Posted by Thomas Prendergast on September 10, 2015 - 10:53am

 

Force Multiplier

Definition: (DOD) A capability that, when added to and employed by a combat force, significantly increases the combat potential of that force and thus enhances the probability of successful mission accomplishment.

The definition above comes from the Department of Defense and we are taking the liberty of using it in a business setting. This week’s AH-ha! moment suggests that every brand needs a Force Multiplier if it wants to see growth. The challenge is finding the right force multipliers (note the plural) to apply to your business.

While these shots of marketing adrenalin always put marketing at the top of the pyramid of business management, other may disagree, especially if they are not in marketing.
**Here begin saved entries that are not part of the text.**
- La2Zr2O7(110) [Fd-3m]/Na2PtO2(001) [Immm] interface: ML-r²SCAN+rVV10 with HSE06 band edges valence-band edge of La2Zr2O7 above that of Na2PtO2 -2.25 eV
- AlN(10-10) [P6_3mc]/Ge(111) [Fd-3m] interface: ML-r²SCAN+rVV10 with HSE06 band edges valence-band edge of AlN above that of Ge -2.97 eV
- P42/mnm GeO2(110) on P42/mnm CoF2(100), fit 3: ML-r²SCAN+rVV10 with HSE06 band edges valence-band edge of GeO2 above that of CoF2 -0.54 eV
- SnF4(001) [I4/mmm]/Cu2HgSiTe4(001) [I-42m] interface: ML-r²SCAN+rVV10 with HSE06 band edges valence-band edge of SnF4 above that of Cu2HgSiTe4 -5.34 eV
- CaTiO3(010) [Pnma]/Th2N2Te(103) [I4/mmm] interface: ML-r²SCAN+rVV10 with HSE06 band edges valence-band edge of CaTiO3 above that of Th2N2Te -2.88 eV
- InN(10-10) [P6_3mc]/MgNb2O6(100) [Pbcn] interface: ML-r²SCAN+rVV10 with HSE06 band edges valence-band edge of InN above that of MgNb2O6 2.46 eV
- ZnSnAs2(100) [I-42d]/ZnAl2O4(100) [Fd-3m] interface, fit 2: ML-r²SCAN+rVV10 with HSE06 band edges valence-band edge of ZnSnAs2 above that of ZnAl2O4 3.48 eV
- Y3TaO7(010) [C222_1]/GaN(110) [F-43m] interface: ML-r²SCAN+rVV10 with HSE06 band edges valence-band edge of Y3TaO7 above that of GaN -0.27 eV
- PbSe(100) [Fm-3m]/LaOCl(001) [P4/nmm] interface: ML-r²SCAN+rVV10 with HSE06 band edges valence-band edge of PbSe above that of LaOCl 3.38 eV
- InAs(110) [F-43m]/NbO2(100) [I4_1/a] interface: ML-r²SCAN+rVV10 with HSE06 band edges valence-band edge of InAs above that of NbO2 0.30 eV
- P21/m ZrS3(001) on F-43m TbNiSb(100): ML-r²SCAN+rVV10 with HSE06 band edges (remark: 4f levels left out) valence-band edge of ZrS3 above that of TbNiSb -1.51 eV
- As2Te3(100) [C2/m]/Ge(111) [Fd-3m] interface: ML-r²SCAN+rVV10 with HSE06 band edges valence-band edge of As2Te3 above that of Ge -0.42 eV
- Pmn21 Ag3PSe4(010) on P63/mmc WSe2(0001): ML-r²SCAN+rVV10 with HSE06 band edges valence-band edge of Ag3PSe4 above that of WSe2 -0.57 eV
- Nb2O5(100) [C2/c]/GaAs(110) [F-43m] interface: ML-r²SCAN+rVV10 with HSE06 band edges valence-band edge of Nb2O5 above that of GaAs -3.44 eV
- MoO3(100) [Pnma]/HfZrO4(001) [P-1] [baddeleyite (001)] interface: ML-r²SCAN+rVV10 with HSE06 band edges valence-band edge of MoO3 above that of HfZrO4 -1.58 eV
- Pbca ZnAs(010) on F-43m ZnTe(100): ML-r²SCAN+rVV10 with HSE06 band edges valence-band edge of ZnAs above that of ZnTe 0.32 eV
- Pnma Sr2Si(100) on P-3m1 La2O2S(0001): ML-r²SCAN+rVV10 with HSE06 band edges valence-band edge of Sr2Si above that of La2O2S 3.03 eV
- RbNdSe2(0001) [R-3m]/Si(110) [Fd-3m] interface: ML-r²SCAN+rVV10 with HSE06 band edges (remark: 4f levels left out) valence-band edge of RbNdSe2 above that of Si 0.28 eV
- Fm-3m CdF2(111) on Fm-3m Ar(111): ML-r²SCAN+rVV10 with HSE06 band edges valence-band edge of CdF2 above that of Ar 1.55 eV
- ScNbO4(010) [P2/c]/SiO2(001) [P4_12_12] interface: ML-r²SCAN+rVV10 with HSE06 band edges valence-band edge of ScNbO4 above that of SiO2 0.25 eV
- Cs2O(0001) [R-3m]/Ta3N5(001) [Cmcm] interface: ML-r²SCAN+rVV10 with HSE06 band edges valence-band edge of Cs2O above that of Ta3N5 1.53 eV
- PtF4(100) [Fdd2]/CdO(100) [Fm-3m] interface, fit 2: ML-r²SCAN+rVV10 with HSE06 band edges valence-band edge of PtF4 above that of CdO -1.19 eV
- CaS(100) [Fm-3m]/NaHF2(01-12) [R-3m] interface: ML-r²SCAN+rVV10 with HSE06 band edges valence-band edge of CaS above that of NaHF2 5.43 eV
- 4H SiC(11-20)/Ta3N5(001) [Cmcm] interface: ML-r²SCAN+rVV10 with HSE06 band edges valence-band edge of SiC above that of Ta3N5 0.94 eV
- P-4m2 AlInAs2(112) [zincblende (110)] on R-3c InF3(01-12): ML-r²SCAN+rVV10 with HSE06 band edges valence-band edge of AlInAs2 above that of InF3 5.44 eV
- AlSb(100) [F-43m]/CuGaSe2(101) [I-42d] interface: ML-r²SCAN+rVV10 with HSE06 band edges valence-band edge of AlSb above that of CuGaSe2 0.48 eV
- Nd2S3(101) [Pnma]/Sr3As4(010) [Fdd2] interface: ML-r²SCAN+rVV10 with HSE06 band edges (remark: 4f levels left out) valence-band edge of Nd2S3 above that of Sr3As4 -1.01 eV
- Fm-3m Li2O(111) on Pbca HfO2(010): ML-r²SCAN+rVV10 with HSE06 band edges valence-band edge of Li2O above that of HfO2 0.77 eV
- Pb2OClF(001) [Cmme]/Ge(110) [Fd-3m] interface, fit 2: ML-r²SCAN+rVV10 with HSE06 band edges valence-band edge of Pb2OClF above that of Ge -2.95 eV
- R-3m LaCuO2(01-12) on P63/mmc InGaO3(0001): ML-r²SCAN+rVV10 with HSE06 band edges valence-band edge of LaCuO2 above that of InGaO3 1.97 eV
- LiH(100) [Fm-3m]/ZrO2(100) [P4_2/nmc] interface, fit 2: ML-r²SCAN+rVV10 with HSE06 band edges valence-band edge of LiH above that of ZrO2 1.72 eV
- P63mc InN(0001)A on Immm Na2PtO2(001): ML-r²SCAN+rVV10 with HSE06 band edges valence-band edge of InN above that of Na2PtO2 0.40 eV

Grudgingly, we have to agree. The marketplace continues to change, and the change is constant. There is no end to the change messengers affecting the marketplace. There is no such thing as being safe in doing business in the Age of NOW! Every brand is at risk. Last week, Vemma was shut down by the FTC for not having enough customers and too many distributors. At the same time another MLM is building a Customer Centric Strategy so that their distributors percentage is around 5% of their customers!  This suggests the imperative for identifying the force multipliers that can drive your brands’ growth need to be identified and cultivated.

While traveling last week, we paid particular attention to what was important to the clients we visited. It’s one thing to draw out their key points of pain. The concept of “points of pain” may be stale and overdone. What management should do is focus on what can be done to positively improve the business. Most think creating a new focus for the business is a good thing. We believe the benefit of “Force Multiplier” has a direct relationship to the “hook” or the addictive nature of the offer.

In the definition above, the focus is on adding a capability. Our focus is on adding processes because we want the sum of the marketing parts to cohesively come together and be larger than the whole marketing effort. In most other disciplines in an organization, the force multipliers are more operational to improve store operations or manufacturing productivity.

THE MARKETING IMPLICATIONS

Force multipliers in marketing begin with strategy and process. Modern marketers must create new strategies because we all know the marketing landscape has evolved and changed dramatically, equally impacting both retailers and brands. Linear thinking is doing business in the Age of Yesterday. Force multipliers explode the myth of linear thinking to give marketing teams the opportunity to keep up with the pace of change.

Setting a crisp strategy is not an easy task because even though there is a wealth of data available to the marketing teams, the challenge is defining the right strategy. In a business review last week with one of our clients, we noted that customer counts for February had tumbled, and while sales did not fall as drastically, customer count declines are a potential harbinger of things to come. Getting the strategy right begins with getting the data right and then determining a course of action. In this case, there are two schools of thought as outlined in an Elcom white paper. How do we best use consumer data? According to Elcom, “Some experts claim the financial return of selling more to existing customers outweighs time and effort chasing new business. Others advise companies to forget retention efforts and focus on the ‘here and now’ – seeking consumers that want your product of information today.”

This suggests that there are multiple strategies that can direct force multipliers. We offer the following suggestions for identifying the optimum force multipliers to use – with the caveat that as conditions change so must the marketing strategy that is instilled in the current force multiplier.

Understand how data-driven marketing impacts your business. Your data strategy must withstand anticipated changes to the data landscape tomorrow. That means using the right data that is integrated and standardized across all touch points.

Think content marketing but think beyond content. Ginger Conlon, editor-in-Chief of DM News, says we have to be contextually relevant. “One form of ‘personalization’ growing in popularity is context: What is the customer doing, why, when, where, and on what device? Targeting communications based on some or all of that criteria can be incredibly effective.”

Let go of the old force multipliers that may have been effective THEN. This is the Age of NOW!